3.) St. Olga- murderer and cold-hearted torturer turned saint. St. Olga is venerated as the saint of widow and converts. She is the first canonized Russian saint. However, she clearly was not the type of person anyone would imagine becoming a saint. St. Olga was a princess who was the first documented female ruler of Russia.
Her husband, Igor I, was a prince of Kiev and was killed in 945 by those serving under him. Olga became the regent of the grand principality of Kiev because her son was still a minor at the time of Igor’s death. St. Olga set out for revenge against those who killed her husband. She had the murderers captured and scalded to death. But, she did not stop there. She had hundreds of people murdered who belonged to the tribe her husband’s murderers were members of. She is said to have ordered the execution of 5,000 men at a feast held in her remembrance.
St. Olga converted to Christianity and was baptized between 945 and 957 after being touched by the majesty and awe of the liturgy, despite her son’s disapproval. After her son took control of the country, she requested archbishops and priests to be appointed to her country but her son was a pagan and the Holy Roman Emperor accused her of lying and trickery and refused. But, she secretly kept a Catholic priest near her at all times and upon her death in 969, her son did allow a Christian burial rather than a pagan celebration. Her grandson, Vladimir, would later take control and make Christianity the official religion of the nation in the 980s.
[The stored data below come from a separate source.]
[LDA] In3PAs2 (space group C2), (100) surface, 18.9 Å film: mean nearest-neighbor separation = 2.547 Å, slab thickness between the outermost nuclei = 17.48 Å, smallest interatomic separation = 2.492 Å
[SevenNet-0 (machine-learned potential)] CsCl-type NiMn, (110) slab, t_film = 16.3 Å: γ_surf = 1.4 J/m^2
[MACE-MPA-0 (machine-learned potential)] hafnium(IV) oxide (space group P21212), (010) slab, t_film = 7.7 Å: γ_surf = 2.5 J/m^2
[PBE] NbPSe (space group C2/m): electronic density of states near the Fermi level (within about 0.4 eV) = 0.490 states/eV per atom
[LDA] VPtSi (space group F-43m): electronic density of states near the Fermi level (within about 0.2 eV) = 0.864 states/eV per atom, average vF = 1.747 10⁵ m/s, spin polarization ratio near the Fermi energy = 86.11 %, largest local spin magnetic moment μ_spin = 0.906 μB
[PBEsol] SnGeSeTe (space group R3m) (remark: doubtful: the gap is so narrow that the bands may be inverted): electron effective mass = 0.11 m_0
[PBE] Hf3NbC4 (space group R-3m), neutral Hf vacancy (site 2 of 2), 32-atom supercell, referenced to the pure elements: defect formation energy = 8.8 eV
[LDA] 9R-zinc monosulfide (space group R3m): atomic volume = 19 A^3/atom [experiment: ZnS (10-layer polytype, P63mc): volume 19.76 Å³/atom (diffraction)]
[PBE] rock-salt InN (space group Fm-3m), (110) surface, 21.4 Å film: calculated Eg = 0.0 eV [experiment: bulk InN (phase not stated): band gap 0.7 eV (typical value)]
[LDA] PtCu4 (space group Immm), neutral Pt on the Cu site (next to 8 Cu and 4 Pt), supercell size: 35 atoms, chemical potential limit: Cu-rich (remark: doubtful: it includes the strain energy of another functional's geometry): defect formation energy = 0.0 eV
[LDA] CdSiN2 (space group R3m), (11-20) slab, t_film = 9.5 Å: ionization potential = 5.4 eV
[PW91] cobalt metal, film, in (0001) orientation,, approximately 12 Å thick: magnetic moment = 1.6 Bohr magnetons per atom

Computed values

formula, symmetry, theory, 450 nm reflectance [%], 550 nm reflectance [%], 633 nm reflectance [%], 650 nm reflectance [%]
Hf3NiCu2, Cmmm, r2SCAN meta-GGA, 44, 48, 51, 52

| Formula | System | Method | Remark | Bonded F–Al distance [Å] | F(surface)-Hf(adsorbate) bond distance [Å] |
|---|---|---|---|---|---|
| amorphous Al2O3 with a surface fluorine density of 7.2 nm⁻² | surface F atom (bonded to Al, and to Hf of the adsorbate; 0.5 Å below the adsorbate-free surface's top heavy atom; one of 2 alike) beside reacted HfCl4 (split into Cl3Hf (on F and O) and Cl (on Al)), coverage 0.90 per nm² | r²SCAN+rVV10 | one small patch, and a learned potential made the glass; the surface is metastable, as it has a lower form; other products may be lower | 1.73 | 2.26 |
{"compound": "cristobalite-type GeO₂", "space_group": "P4₁2₁2", "system": "+0.75% [100] uniaxial strain", "measured": "unstrained GeO2 (P42/mnm): volume 9.23 Å³/atom (diffraction)", "method": "r²SCAN", "volume per atom [A^3/atom]": 14.8}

Calculated properties

## Sn₂TiO₄ (No. 135), point defect P_Sn, 1 in 8
BLYP results
remark: doubtful: the cells may be in different spin or electronic states, so their differences needn't come from the stated change
total magnetic moment per cell: 0.333 μB
maximum spin magnetic moment on a single atom: 0.145 μB

## Tl₂TiFCl₄ (No. 123), point defect Br_Cl, 1 in 16
DFT-r2SCAN results
total magnetic moment per cell: 4 μB
maximum spin magnetic moment on a single atom: 0.741 μB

First-principles data

Compound, Space group, Case, Functional, Lattice thermal conductivity within one 100 nm grain (a) [W/(m K)], Lattice thermal conductivity within one 100 nm grain (b) [W/(m K)], Lattice thermal conductivity within one 100 nm grain (c) [W/(m K)]
AuAgSe, P2_1, T = 300 K, r2SCAN+rVV10, 0.31, 0.83, 0.70
AuCuS4, P2/c, T = 300 K, r²SCAN, 4.1, 2.0, 4.2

Simulation summary

Formula	System	Theory	Remark	Infrared band strength per cell for out-of-plane polarisation [km/mol]
α-cristobalite SiO2(101) with 4.9 NH2 per nm²	band of the bend of NH bonded to Hf and Si (one mode per cell) at the reacting site after the step N-H* + Hf(NEtMe)4 → N-Hf(NEtMe)3* + HNEtMe, 1.6 nm² cell	r2SCAN+rVV10	not checked against measurements; one of several forms of this termination; the product may have lower forms	94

Calculated properties

Calculations on monoclinic tantalum tungsten carbide (TaWC) in Cm with DFT (r2SCAN) yield a volume per atom of 13.1 Å³/atom.

With DFT (r2SCAN), we obtain for monoclinic Br4Cl2NaTeTl in C2 (remark: doubtful) an electron band mass of 1.00 mₑ.

Calculations on cubic FNa3Te in Pm-3m (at 2 GPa) with B1WC yield a calculated lowest direct band-gap energy E_dir of 3.805 eV.

With DFT (r2SCAN), we obtain for tetragonal Ti-Pt-Pd compound TiPt6Pd in P4/mmm (-2% biaxial strain in the (001) plane) an electronic DOS in a window of about ±0.2 eV centered on the Fermi energy of 0.837 states/eV per atom and an average in-plane normal stress (+ tensile, − compressive) of -6.729 GPa.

With DFT-r2SCAN, we obtain for RuAlO4 (space group P-421m, tetragonal) a net magnetic moment μ of 0.00 μB per atom.

With DFT-r2SCAN, we obtain for ZnRu2Ba2Sb4 (space group Pm, monoclinic) a net magnetic moment μ of 0.00 μB per atom.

At the r²SCAN level, a Ga atom (bonded to 4 O; 2.76 Å from the defect) at interstitial H (charge -1; as H on metal; nearest metals In at 1.8 Å, In at 1.9 Å, Zn at 2.6 Å, Ga at 2.8 Å and In at 3.4 Å) in low-density a-InGaZnO4 (ρ = 5.24 g/cm³) (remark: such values missed their lab check; a learned potential made the glass; usually not the lowest form at this charge; includes a lasting rearrangement of the glass; the sign means little, as η is near 1) shows a ⁷¹Ga NMR quadrupolar coupling parameter C_Q of 15.3 MHz and a η (EFG) of 0.91.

When an N atom (in a molecule with no bond to the surface; bonded to H and 2 C; donating an H bond to O) of intact adsorbed pyrrole on α-cristobalite SiO₂(101) slab with single (Q3) silanols at a coverage of 4.9 nm⁻² (coverage 0.61 per nm²) is calculated with HSE06 ΔSCF on r2SCAN+rVV10 geometries (remark: its lab check passed, but had no case like this), the N 1s binding energy (referenced to the vacuum level of the adsorbate-free surface, calibrated to one measured line) is 405.74 eV. When a surface N atom (bonded to H and Si, and to C of the adsorbate; 0.4 Å below the adsorbate-free surface's top heavy atom) beside reacted butanal (inserted into a surface Si-N bond) on a-Si₃N₄ with 4.3 NH₂/nm² and 4.3 NH/nm² (coverage 0.86 per nm²) is calculated with HSE06 ΔSCF on r2SCAN+rVV10 geometries (remark: its lab check passed, but had no case like this; one small patch, and a learned potential made the glass; the surface is metastable, as it has a lower form; other products may be lower), the N 1s binding energy (referenced to the vacuum level of the adsorbate-free surface, calibrated to one measured line) is 402.10 eV and the N 1s CLS relative to the substrate component is 1.03 eV.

crystal & symmetry & method & result \\
\hline
AlInTe$_4$Zn & I$\bar{4}$ & r2SCAN+rVV10 & calculated density 5.28 g cm⁻³; E$_{compound}$ − E$_{competing}$ phases -1 meV per atom; cohesive energy (E$_{coh}$) 3.08 eV atom⁻¹ \\
IrO$_{12}$Sr$_4$Ti$_3$ & P4/m & HSE06 & calculated density 6.14 g cm⁻³; E$_{compound}$ − E$_{competing}$ phases -4 meV per atom \\
InLiMg$_6$O$_8$ & Fm$\bar{3}$m & r2SCAN & calculated density 4.24 g cm⁻³; cohesive energy (E$_{coh}$) 5.00 eV atom⁻¹ \\
BaPt$_2$ & Fd$\bar{3}$m & r2SCAN+rVV10 & calculated density 13.98 g cm⁻³; E$_{compound}$ − E$_{competing}$ phases -81 meV per atom; cohesive energy (E$_{coh}$) 5.69 eV atom⁻¹; electronic DOS g(E$_F$) 0.46 per eV per atom \\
1. orthorhombic Cu3CaO4 (Cmmm, No. 65): DFT (r2SCAN) elastic constant C11 392 GPa, elastic constant C12 151 GPa, elastic constant C13 22.5 GPa, elastic constant C22 389 GPa, elastic constant C23 22.5 GPa, elastic constant C33 99.5 GPa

With HSE12, we obtain for the (001) surface of Fe4Ga4Y3 in I-43m (slab thickness = 10.9 Å) a theoretical band-gap energy of 0.00 eV.

Calculations on AuSiY in Cmc21 with LDA yield a theoretical band-gap energy of 0.00 eV.

Calculations on a (11-20)-oriented slab of Al3CuNi (~8 Å thick, outermost Al replaced by In) with HSE06 yield a theoretical band-gap energy of 0.00 eV.

With DD-r²SCANH, we obtain for Al4BaCaO8 in Pm a theoretical band-gap energy of 7.35 eV.

With PBEsol+DMFT, we obtain for a (100)-oriented slab of AgTiZr (~9 Å thick, outermost Ag replaced by Li) a theoretical band-gap energy of 0.00 eV.

With HSE06, we obtain for the (110) surface of Hf2RuZn in P4/mmm (slab thickness = 6.8 Å) a theoretical band-gap energy of 0.00 eV.

With HSE06, we obtain for germanium monoxide (GeO) in Imm2 a theoretical band-gap energy of 3.19 eV.

With HSE06, we obtain for the (110) surface of In4MgSr5 in P4/mmm (slab thickness = 8.6 Å) a theoretical band-gap energy of 0.00 eV.

Calculations on the (010) surface of Hg3Zn2Te5 in Imm2 (11.2 Å film) with HSE12s yield a theoretical band-gap energy of 1.59 eV.

Calculations on LiN3Zr2 in P-3m1 with TASK yield a theoretical band-gap energy of 2.57 eV.

With r²SCAN, we obtain for the (11-20) surface of Co2NiSi5V in P3m1 (slab thickness = 7.5 Å) a theoretical band-gap energy of 0.00 eV.

Calculations on a (001)-oriented slab of Mg3PdPt (~9 Å slab cut parallel to {110} of the tetragonal parent structure, with Li occupying the outermost Mg sites) with HSE06 yield a theoretical band-gap energy of 0.00 eV.

Calculations on a (0001)-oriented slab of Ni6Sc2Si (roughly 11 angstroms thick, using the ordered phase's crystallographic axes) with rev-vdW-DF2 yield a theoretical band-gap energy of 0.00 eV.

With HSE12s, we obtain for a (110)-oriented slab of Ag3Cu (slab thickness ca. 8 Å, Miller indices {100} in the underlying cubic lattice, Au substitution at the outermost Ag positions) a theoretical band-gap energy of 0.00 eV.

With r²SCAN+SOC, we obtain for InMgRhZr in F-43m a theoretical band-gap energy of 0.55 eV.

Calculations on Cd4Hg2MgTe8Zn in P1 with GW (G₀W₀@PBEsol) yield a theoretical band-gap energy of 1.01 eV.

Calculations on MnS4Sn in P2/m with rVV10 yield a theoretical band-gap energy of 0.00 eV.

Calculations on the (100) surface of SSe4Sr5 in I4/mmm (slab thickness = 8.7 Å) with HSE06 yield a theoretical band-gap energy of 2.72 eV.

Calculations on CsCu2Na2P2Rb in Pm with r²SCAN yield a theoretical band-gap energy of 0.90 eV.

With HSE06, we obtain for the (001) surface of PdAu6In2 in C2/m (8.0 Å film) a theoretical band-gap energy of 0.00 eV.

Calculations on the (0001) surface of Co3Fe2 in R-3m (slab thickness = 4.0 Å) with HSE06 yield a theoretical band-gap energy of 0.00 eV.

Calculations on the (110) surface of Zr8N2O3 in C2/m (16.4 Å film) with HSE03 yield a theoretical band-gap energy of 0.00 eV.

Calculations on the (100) surface of Co5IrNi in I4mm (slab thickness = 3.8 Å) with HSE06 yield a theoretical band-gap energy of 0.00 eV.

Calculations on the (010) surface of Hg2MgTe3 in Cc (slab thickness = 6.9 Å) with PBEsol yield a theoretical band-gap energy of 1.19 eV.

Lesson: Even when we choose to let anger, vengeance, and retaliation take over our actions, despite how ugly our past may be and how many people we have hurt God touches even the hardest of hearts.
4.) St. Vladimir- He is the patron saint of Russian Catholics. He was the grandson of St. Olga. When civil war broke out between his half-brothers, he was forced to flee to Scandinavia. But, he did not stay long. He put together an army and returned to Kiev, capturing and murdering his own half-brother for power. He became the ruler of Russia after challenging and defeating his brother. As a ruler, he was known for his barbarism and immorality, much like his grandmother. He built a new temple to false gods and ordered the sacrifice of a father and son for the temple’s consecration. But, he became impressed and interested in Christianity because of Christianity’s progress and growth. After his conversion, he changed his life and became devoted to others becoming Christians. He brought Greek missionaries to Russia, led people to Christianity, built schools and even churches. He got rid of his 7 other wives (he had 8 wives at the time), tore down the pagan temple, and spent the rest of his life trying to convert Russians to Christianity.
Lesson: Those who have abused their power, lied and done horrific things to gain power and control can still turn around and follow God. They can be some of the greatest doors God uses to usher in Christianity to others.
5.) St. Mary of Egypt- Patron saint of penitents, prostitute. St. Mary ran away from home at the age of 12 and became a prostitute. She took so much delight in seducing men that it is said she didn’t even charge for her services most of the time. After being a prostitute and making a game out of seducing men for 17 years, she took an “anti-pilgrimage” to Jerusalem where she said she wanted to find more men to seduce. An unseen force is said to have stopped her from entering into the Church of the Holy Sepulchre and it was this event that caused her to discover her sins and become remorseful for her lifestyle. As a result, she prayed for forgiveness at a statue of the Blessed Mother and promised to give up her lifestyle. After this, she tried to enter the Church again and was allowed to enter. She later received absolution and Holy Communion.
Lesson: Those in sexual sins are loved by Christ and He seeks to love them, change their lives, and use them.